REQUIREMENT:
The entries below should be output exactly as written.

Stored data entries
....
Calculated properties

| Formula | Symmetry | System | Method | Work function Φ [eV] |
|---|---|---|---|---|
| Pd$_2$AgBi | No. 225 | (110) slab | r2SCAN meta-GGA | 4.50 |
| CuPtSbS$_2$ | No. 62 | (101) slab | r²SCAN+rVV10 | 5.40 |
| Fe$_5$CoGa$_2$ | No. 115 | (112) slab | r2SCAN meta-GGA | 4.69 |
| RuRh$_2$ | No. 139 | (102) slab | r2SCAN meta-GGA | 4.87 |
| epsilon-Cu3Sn | Cmcm | (010) surface | r2SCAN meta-GGA | 4.55 |
| V$_3$Si$_2$ | No. 127 | (211) slab | DFT (PBEsol) | 4.54 |
| Sc$_3$Sn$_7$ | No. 65 | (151) slab | r2SCAN meta-GGA | 4.09 |
| Sc$_2$TiN$_3$ | No. 139 | (110) slab | r2SCAN meta-GGA | 2.41 |
| LaNi4Pt | Cmmm | (131) surface | r2SCAN meta-GGA | 3.92 |
| Zr$_5$N$_2$ | No. 15 | (201) slab | r²SCAN+rVV10 | 3.03 |
| Hf5TiN6 | C2/m | (10-1) surface | r2SCAN meta-GGA | 2.18 |
| BaPd$_3$Au$_2$ | No. 191 | (10$\bar{1}$1) slab | r2SCAN meta-GGA | 4.20 |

| Formula | Symmetry | Theory | Mean atomic volume [Å^3/atom] |
|---|---|---|---|
| Ni$_{2}$Re$_{7}$Ti$_{9}$ | P-31m, #162 | r2SCAN | 15 |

{"compound": "CuAlSSe", "space_group": "R3m", "method": "r²SCAN", "remark": "without LO-TO splitting", "highest phonon wavenumber at q = 0 (without LO–TO splitting) [cm-1]": 530}
{"compound": "MoSSe", "space_group": "P63mc", "system": "+2.4% biaxial strain in the (0001) plane, other dimensions held", "method": "GFN1-xTB (tight binding)", "remark": "doubtful: it relaxed to a cell whose proportions differ from the given one's by over 8%; without LO-TO splitting", "highest phonon wavenumber at q = 0 (without LO–TO splitting) [cm-1]": 354, "lab value": "MoSSe (Janus 2H-type monolayer, P3m1): highest zone-centre phonon = 444 cm⁻¹ (monolayer, 10 K, Raman)"}
{"compound": "ZrSiS", "space_group": "P4/nmm", "system": "+1% biaxial strain in the (001) plane", "method": "PBE", "remark": "without LO-TO splitting", "highest phonon wavenumber at q = 0 (without LO–TO splitting) [cm-1]": 332, "lab value": "unstrained ZrSiS (tetragonal PbFCl-type, P4/nmm): highest zone-centre phonon = 347 cm⁻¹ (single crystal, 300 K, Raman spectroscopy)"}
{"compound": "Ge4SeTe3", "space_group": "C2/m", "method": "PET-MAD-S 1.6 (machine-learned potential)", "remark": "without LO-TO splitting", "highest phonon wavenumber at q = 0 (without LO–TO splitting) [cm-1]": 168}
....
TASK OUTPUT:
Calculated properties

| Formula | Symmetry | System | Method | Work function Φ [eV] |
|---|---|---|---|---|
| Pd$_2$AgBi | No. 225 | (110) slab | r2SCAN meta-GGA | 4.50 |
| CuPtSbS$_2$ | No. 62 | (101) slab | r²SCAN+rVV10 | 5.40 |
| Fe$_5$CoGa$_2$ | No. 115 | (112) slab | r2SCAN meta-GGA | 4.69 |
| RuRh$_2$ | No. 139 | (102) slab | r2SCAN meta-GGA | 4.87 |
| epsilon-Cu3Sn | Cmcm | (010) surface | r2SCAN meta-GGA | 4.55 |
| V$_3$Si$_2$ | No. 127 | (211) slab | DFT (PBEsol) | 4.54 |
| Sc$_3$Sn$_7$ | No. 65 | (151) slab | r2SCAN meta-GGA | 4.09 |
| Sc$_2$TiN$_3$ | No. 139 | (110) slab | r2SCAN meta-GGA | 2.41 |
| LaNi4Pt | Cmmm | (131) surface | r2SCAN meta-GGA | 3.92 |
| Zr$_5$N$_2$ | No. 15 | (201) slab | r²SCAN+rVV10 | 3.03 |
| Hf5TiN6 | C2/m | (10-1) surface | r2SCAN meta-GGA | 2.18 |
| BaPd$_3$Au$_2$ | No. 191 | (10$\bar{1}$1) slab | r2SCAN meta-GGA | 4.20 |

| Formula | Symmetry | Theory | Mean atomic volume [Å^3/atom] |
|---|---|---|---|
| Ni$_{2}$Re$_{7}$Ti$_{9}$ | P-31m, #162 | r2SCAN | 15 |

{"compound": "CuAlSSe", "space_group": "R3m", "method": "r²SCAN", "remark": "without LO-TO splitting", "highest phonon wavenumber at q = 0 (without LO–TO splitting) [cm-1]": 530}
{"compound": "MoSSe", "space_group": "P63mc", "system": "+2.4% biaxial strain in the (0001) plane, other dimensions held", "method": "GFN1-xTB (tight binding)", "remark": "doubtful: it relaxed to a cell whose proportions differ from the given one's by over 8%; without LO-TO splitting", "highest phonon wavenumber at q = 0 (without LO–TO splitting) [cm-1]": 354, "lab value": "MoSSe (Janus 2H-type monolayer, P3m1): highest zone-centre phonon = 444 cm⁻¹ (monolayer, 10 K, Raman)"}
{"compound": "ZrSiS", "space_group": "P4/nmm", "system": "+1% biaxial strain in the (001) plane", "method": "PBE", "remark": "without LO-TO splitting", "highest phonon wavenumber at q = 0 (without LO–TO splitting) [cm-1]": 332, "lab value": "unstrained ZrSiS (tetragonal PbFCl-type, P4/nmm): highest zone-centre phonon = 347 cm⁻¹ (single crystal, 300 K, Raman spectroscopy)"}
{"compound": "Ge4SeTe3", "space_group": "C2/m", "method": "PET-MAD-S 1.6 (machine-learned potential)", "remark": "without LO-TO splitting", "highest phonon wavenumber at q = 0 (without LO–TO splitting) [cm-1]": 168}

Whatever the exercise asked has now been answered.